If you want to change the rules, you need to understand how the rules get made.

The legislative process is how ideas become laws — and how we move from frustration to reform. Whether you’re advocating at the city, state, or federal level, knowing the process helps you:

  • Influence lawmakers at the right time

  • Choose the best strategy and tactics

  • Stay persistent (even when things slow down)

Why This Matters

Where to Focus Advocacy

  • Before it’s introduced – Shape the language, find a sponsor

  • During committee – Mobilize support, submit testimony, meet with legislators

  • Before a vote – Call/email lawmakers, generate media, rally community voices

  • After it passes – Watch implementation, push for funding, stay engaged

Basic Flow of a Bill

Here’s a simplified version of how a policy becomes law:

  1. Introduction
    A legislator drafts and introduces a bill.

  2. Committee
    The bill is assigned to a committee, where it can be debated, amended, or killed.

  3. Vote #1
    If it survives the committee, it goes to the full chamber (House/Senate or City Council) for a vote.

  4. Other Chamber
    If it passes, it goes to the other chamber (if applicable) and repeats the process.

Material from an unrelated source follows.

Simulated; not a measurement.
{"reaction": "AlH3(PH3) → AlH3 + PH3", "what": "Loss of PH3 from trihydrido(phosphine)aluminium as a neutral molecule, in the gas", "ligands": {"PH3": "phosphine"}, "about": "Each species is calculated as one uncharged molecule in vacuum, in its lowest form found, whatever its form in a real solid, liquid or vapour. Molecules are chosen to fill series, and some have never been made.", "series": ["Loss of PH3 from MH3(PH3) as a neutral molecule, in the gas", "Loss of L from AlH3L as a neutral molecule, in the gas", "Loss of PH3 from Al(PH3)Z3 as a neutral molecule, in the gas"], "method": {"program": "The DFT code, in Gaussian basis sets, with all electrons and scalar relativity (X2C).", "structures": "Shapes, conformers and spins were searched with the learned potential OrbMol-v2. The lowest few of each spin were then relaxed in PBE0-D3(BJ), which also gave the harmonic vibrations. That used x2c-TZVPPall on C and H, and the energies' basis on other atoms.", "energies": "Single points on those structures, each with a search for lower electronic states, in x2c-TZVPPall (quadruple zeta from K on) with added diffuse functions, and with no counterpoise correction. Open shells are unrestricted, and so is a singlet where that lowers it. Each species has the spin that is lowest in ωB97M-V, which is the main method. ωB97M(2) is a double hybrid.", "CCSD(T)": "On restricted Hartree–Fock orbitals, in x2c-TZVPPall, plus MP2's change on going to x2c-QZVPPall with added diffuse functions. Hf to Hg instead have cc-pwCVTZ-PP and cc-pwCVQZ-PP, with core potentials. The valence is correlated, with any shells just under it, and the rest is frozen. It isn't extrapolated to a complete basis.", "thermal_terms": "An ideal gas at 1 bar, of rigid rotors with PBE0-D3(BJ)'s unscaled harmonic vibrations. The entropy of modes under about 100 cm⁻¹ is damped by Grimme's formula. Only one conformer counts, so entropies and free energies of floppy molecules are rough. All the methods share these terms, and the spin–orbit shift.", "charges_and_bond_orders": "Intrinsic charges and spin populations come from the DFT code's own form of intrinsic atomic orbitals, and bond orders are Wiberg–Mayer indices in similar orbitals.", "spin_orbit_coupling": "Only degenerate radicals' first-order lowering is counted, from their PBE0 orbitals, or for a free atom from the DFT code's built-in PBE atom."}, "check_against_measurements": "On 25 measured binding enthalpies of neutral ligands (mostly CO on transition metals, and amines and ethers on group 13), ωB97M-V is off by a mean of 13 kJ/mol (12%), and misses the marks that were set beforehand. Its changes between like molecules are 52% off, and 23 of the 27 clear ones have the right sign. The other methods' mean errors are PBE0-D3(BJ) 14% (a miss), r²SCAN-D4 17% (a miss), ωB97M(2) 27% (a miss), CCSD(T) 9.9% on 18. CCSD(T)'s leaves out 2 cases with a free Cu atom or opposed spins, withheld by a rule made after this check showed that such values can be far off.", "check_of_the_search": "Of 139 random reactions that were searched again, with 2.5 times the effort and other random starts, 0 of 263 species and 2 of 32 saddles came out over 4 kJ/mol lower. The largest fall in a barrier was 41 kJ/mol (13%). The reaction enthalpies moved by a mean of 0.1 kJ/mol (0.04%). That leaves out 1 whose repeat hadn't ended.", "products_less_reactants": {"enthalpy_at_298_K_kJ_per_mol": {"ωB97M-V": 54.6, "PBE0-D3(BJ)": 68.1, "r²SCAN-D4": 67.0, "ωB97M(2)": 55.1, "CCSD(T)": 55.3}, "agreement": "The 5 values agree on its sign. They span 13 kJ/mol, or 25% of ωB97M-V's.", "its_parts_kJ_per_mol": {"ωB97M-V electronic energy": 62.2, "spin–orbit shift": 0.0, "PBE0-D3(BJ) zero-point energy": -10.4, "heating to 298 K": 2.8}, "PBE0-D3(BJ)_entropy_at_298_K_J_per_mol_K": 122, "ωB97M-V_Gibbs_energy_at_1_bar_kJ_per_mol": {"298 K": 18, "500 K": -6, "700 K": -30}, "D3(BJ)_dispersion's_part_of_PBE0's_value_kJ_per_mol": 6.2}, "the_broken_bond_in_PBE0-D3(BJ)": {"ligand": "PH3", "distances_Å": {"Al–P": 2.515}, "bond_order": 0.58, "relaxed_force_constant_N_per_m": 62, "ligand's_intrinsic_charge_e": 0.32, "ligand's_Bader_charge_e": 0.01, "electronic_energy_to_part_the_unrelaxed_fragments_kJ_per_mol": 89, "their_relaxation_afterwards_kJ_per_mol": {"the rest": -9, "the ligand": -5}}, "ceilings_on_the_rate": {"method": "A rough ceiling, as no path was searched: the equilibrium constant, times the rate at which the two products would rejoin if every collision of hard spheres 5 Å across did so, and at most kT/h. A barrier to rejoining, a change of spin or the need to line up makes the real rate lower, perhaps by powers of ten. It's the forward rate alone, in the high-pressure limit, so a small molecule at a reactor's pressure can be far slower, and a surface far faster. The rates aren't checked against measurements, and an error of 10 kJ/mol changes one 8-fold at 300 °C. The methods share their entropies, whose error can be tenfold too, and isn't in the spread.", "200 °C": {"log10_of_the_rate_per_s": {"ωB97M-V": 10.3, "PBE0-D3(BJ)": 8.8, "r²SCAN-D4": 9.0, "ωB97M(2)": 10.3, "CCSD(T)": 10.2}, "spread_across_methods_in_powers_of_ten": 1.5, "in_ωB97M-V": {"set_by": "the products' parting", "ΔH_kJ_per_mol": 53, "log10_of_the_prefactor_of_exp(−ΔH/RT)_per_s": 16.1}}, "300 °C": {"log10_of_the_rate_per_s": {"ωB97M-V": 11.3, "PBE0-D3(BJ)": 10.1, "r²SCAN-D4": 10.2, "ωB97M(2)": 11.3, "CCSD(T)": 11.2}, "spread_across_methods_in_powers_of_ten": 1.2, "in_ωB97M-V": {"set_by": "the products' parting", "ΔH_kJ_per_mol": 51, "log10_of_the_prefactor_of_exp(−ΔH/RT)_per_s": 16.0}}, "400 °C": {"log10_of_the_rate_per_s": {"ωB97M-V": 12.0, "PBE0-D3(BJ)": 10.9, "r²SCAN-D4": 11.0, "ωB97M(2)": 11.9, "CCSD(T)": 11.9}, "spread_across_methods_in_powers_of_ten": 1.0, "in_ωB97M-V": {"set_by": "the products' parting", "ΔH_kJ_per_mol": 50, "log10_of_the_prefactor_of_exp(−ΔH/RT)_per_s": 15.8}}}, "species": [{"species": "AlH3(PH3)", "name": "trihydrido(phosphine)aluminium", "formula": "H6AlP", "spin": "singlet", "starts_relaxed": {"by the learned potential": 32, "by DFT, until clearly higher": 4}, "in_PBE0-D3(BJ)": {"bonds_to_the_centre": [{"ligand": "H", "count": 3, "distances_Å": {"Al–H": 1.596}, "bond_order": 0.92, "relaxed_force_constant_N_per_m": 196, "ligand's_intrinsic_charge_e": -0.23}, {"ligand": "PH3", "count": 1, "distances_Å": {"Al–P": 2.515}, "bond_order": 0.58, "relaxed_force_constant_N_per_m": 62, "ligand's_intrinsic_charge_e": 0.32}], "angles_degrees": {"H–Al–H": [119], "H–Al–P": [97]}, "centre's_charge_e": {"intrinsic": 0.39, "Bader": 2.22}, "dipole_moment_D": 4.09, "highest_filled_level_eV": -7.83, "orbital_gap_eV": 7.13, "zero_point_energy_kJ_per_mol": 121.4, "entropy_at_298_K_J_per_mol_K": 295, "strongest_harmonic_infrared_bands_[cm⁻¹,km/mol]": [[695, 618], [750, 295], [994, 30], [1863, 546], [2483, 23]], "atoms_Å": "Al 0.000 0.000 0.000; H 1.144 -1.014 -0.462; H -0.857 0.749 -1.120; H -0.626 -0.165 1.459; P 1.515 1.931 0.546; H 2.505 1.767 1.535; H 2.325 2.473 -0.472; H 0.945 3.130 1.019"}}, {"species": "AlH3", "name": "aluminium trihydride", "formula": "H3Al", "spin": "singlet", "starts_relaxed": {"by the learned potential": 16, "by DFT, until clearly higher": 3}, "in_PBE0-D3(BJ)": {"bonds_to_the_centre": [{"ligand": "H", "count": 3, "distances_Å": {"Al–H": 1.584}, "bond_order": 0.93, "relaxed_force_constant_N_per_m": 212, "ligand's_intrinsic_charge_e": -0.23}], "angles_degrees": {"H–Al–H": [120]}, "centre's_charge_e": {"intrinsic": 0.7, "Bader": 2.22}, "dipole_moment_D": 0.0, "highest_filled_level_eV": -8.57, "orbital_gap_eV": 6.8, "zero_point_energy_kJ_per_mol": 48.1, "entropy_at_298_K_J_per_mol_K": 208, "strongest_harmonic_infrared_bands_[cm⁻¹,km/mol]": [[702, 324], [785, 414], [1927, 516]], "atoms_Å": "Al 0.000 0.000 0.000; H 0.311 0.949 -1.230; H 1.128 -0.303 1.071; H -1.438 -0.645 0.160"}}, {"species": "PH3", "name": "phosphine", "formula": "H3P", "smiles": "P", "spin": "singlet"}], "run_times": ["search over shapes, conformers and spins, with the learned potential OrbMol-v2, 3 runs (4 to 8 atoms): 8 to 21 s each on 4 vCPUs (AMD EPYC, Intel Xeon).", "PBE0-D3(BJ) relaxations and vibrations, in the DFT code, 3 runs (4 to 8 atoms): 8 to 103 s each on 4 vCPUs (AMD EPYC).", "single points in four functionals, with PBE0's charges and bond orders, in the DFT code, 3 runs (4 to 8 atoms): 8 to 36 s each on 4 vCPUs (AMD EPYC).", "CCSD(T) in a triple-zeta basis, and MP2 in a quadruple-zeta one, in the DFT code (8 atoms): 10 s on 8 vCPUs (AMD EPYC).", "CCSD(T) in a triple-zeta basis, and MP2 in a quadruple-zeta one, in the DFT code, 2 runs (4 atoms): 4 to 5 s each on 4 vCPUs (AMD EPYC).", "PBE0-D3(BJ) single points of the two unrelaxed fragments, in the DFT code (4 atoms): 8 s on 4 vCPUs (AMD EPYC)."]}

  5. Final Vote + Executive Sign-off
    Once both chambers agree, it’s sent to the mayor, governor, or president to sign into law.

  6. Implementation
    Agencies write rules and carry it out (with advocacy still needed to shape how it’s enforced).

Don’t be intimidated. You don’t need to memorize every detail — you just need to know where a bill is right now and what pressure point comes next.